Perspectives
What’s next for bank board risk governance?
Recalibrating to tackle new risk oversight expectations
Since late 2014, when we last analyzed banks’ board risk committee charters, many institutions have made large gains in documenting compliance with expectations from the Fed’s Enhanced Prudential Standards (EPS), the Office of the Comptroller of the Currency’s (OCC) Heightened Standards, and the Basel Committee for Banking Supervision’s (BCBS) guidelines on bank corporate governance. With analysis of 2016-2017 charters of risk committees, this report appears to confirm that systemically important US banks, their global peers, and US-based nonbank systemically important financial institutions (SIFIs) have come a long way to increase the level and breadth of their oversight of risk management. However, evolution in the risk environment is creating new governance priorities, and articulating clear mandates around them is an all-important step; hence, despite significant progress, there is likely still work to be done.

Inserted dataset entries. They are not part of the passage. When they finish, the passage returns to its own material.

Cd3STe2 (P3m1), (11-20) surface, 4.4 Å film / WC / valence band maximum below the vacuum level: 5.56 eV
BeZn2SSe2 (No. 44), (100) surface, 7.6 Å thick film / HLE17 / valence band maximum below the vacuum level: 7.32 eV
Sn2O3, Bi replacing Sn (6-fold site) in a sheet, substitution level 1/12 / rev-vdW-DF2 (remark: doubtful) / valence band maximum below the vacuum level: 5.64 eV
ScBr3, two-dimensional structure / r2SCAN+D3(BJ)-ATM / valence band maximum below the vacuum level: 7.61 eV
FrSnAs (P63mc), (10-10) surface, 7.3 Å film / r2SCAN meta-GGA / valence band maximum below the vacuum level: 2.81 eV
SnBiSbTe4 (No. 10), two-dimensional structure, 2-layer stack / SG4 / valence band maximum below the vacuum level: 4.73 eV
InGaBi2 (No. 122), (110) surface, 6.9 Å thick film / DFT-LDA / valence band maximum below the vacuum level: 4.37 eV
InGa2P3 (No. 12), (100) surface, 6.0 Å thick film / MS-B86bl / valence band maximum below the vacuum level: 4.60 eV
YBr3 (R-3), sheet, 4 layers / HSE06+D3(BJ) / valence band maximum below the vacuum level: 8.20 eV
chalcopyrite CuBSe2 (I-42d), (110) surface, 9.3 Å film / DFT-LDA / valence band maximum below the vacuum level: 5.34 eV
CsAuTe2Se (C2/c), (001) surface, 11.4 Å film / r2SCAN meta-GGA / valence band maximum below the vacuum level: 4.90 eV
Hg3STe2 (No. 119), (100) surface, 8.9 Å thick film / TASK / valence band maximum below the vacuum level: 5.17 eV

Given a more complex and interconnected operating environment, the risk committee should take a proactive role in: fully appreciating and understanding the nature of risks to which institutions are exposed; reevaluating or reconsidering the bank’s risk strategy and appetite in the context of these new and shifting risks; and reengineering mechanisms to assign accountability and oversee management’s execution of risk strategy and appetite. In this paper, we present the results of our analysis of board risk committee charters, along with guidance for bank boards as they confront this evolving risk environment.